At the beginning of the session, the people in the group went around and offered introductions. Like you, I have sat through what seems like hours of introductions in thousands of meetings. While they are usually interesting, they are rarely teachable moments.
Not this time.
This time, as people were called upon to introduce themselves, they told us their names, where they served, and then what ancestral land they were calling in from. It went something like:
I am Jim. I serve as the regional executive, and I am joining this call today from the ancestral and stolen land of the Tlignit people, today known as British Columbia.
I listened to their introductions with such gratitude for the naming of these forgotten and dismissed stories until I realized…I wasn’t certain who’s ancestral land I was living upon. No one has ever asked, and it never occurred to me to name it. I have lived my entire life not thinking about the history of the land that has sheltered, fed, and shaped me or the tribes and people who had cared for it.
I have never been in a meeting in the United States where people honored this part of our shared history in their introductions. Now I wonder why. Naming our past – what was stolen, what was forgotten – allows us to be honest about the harm we have caused and the stories we have lost and must now regain.

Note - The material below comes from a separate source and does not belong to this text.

and at so high a charge, (−1/−3) may not lie in the gap at all, given the error of the correction for the cell's size. The search stops at a charge of +3, though the defect may have more electrons to lose. So a level may be missing where the Fermi level is low."], "on DD-RSH-CAM": ["Our DFT code then relaxed the perfect cell and seven of the defect's structures in DD-RSH-CAM, on the same lattice but without dispersion forces. The perfect cell's atoms moved by up to 0.03 Å, which gained 0.12 eV, and the defect's structures were given the same moves beforehand. The valence-band top is the perfect cell's highest level, moved by DD-RSH-CAM's step from its k-point to the true top. The gap of 2.19 eV is DD-RSH-CAM's by our DFT code on r²SCAN's structure, plus the 0.07 eV by which relaxing widened it at the cell's k-point. DD-RSH-CAM's share of exact exchange falls from 100% at short range to 11% at long range, which is the inverse of the crystal's electronic permittivity, and is half way between at 0.4 Å.", "At each structure's end our DFT code searched for a lower electronic state, with the net spin free. The atoms were held in that search, so it can miss a state that is lower only once they have moved. For the states that count it found none more than 0.03 eV lower.", "With r²SCAN+rVV10, VASP also relaxed the states that are stable or nearly so in a larger supercell, of 120 atoms whose images lie 15.7 Å apart, and corrected them likewise. That changed their energies by −0.16 eV at +3, +0.02 eV at +2, +0.01 eV at +1, +0.03 eV at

I also learned another important lesson: While I work every day to become more anti-racist, I have a long way to go in that journey. The life experiences that have shaped me have created a biased lens filled with blind spots. I don’t mean harm, but my not knowing, my insensitivity, can create pain both by accident and on purpose. I’ve now learned that when that happens, I offer an apology, learn from the mistake, and try again. I write this wondering if this is true for you as well.
Being community with one another in all of our diversity is messy, but so much more beautiful than we could have imagined. We all have much to learn. I give thanks this day that so many of us are committed to trying, realizing that the only way to build a peaceful and equitable world is to do the hard and beautiful work of story-listening and story-telling together.
Oh, and I am writing this from the stolen ancestral home of the Muscogee Nation forcibly removed from their land as a part of the Trail of Tears. Today we call this land Atlanta.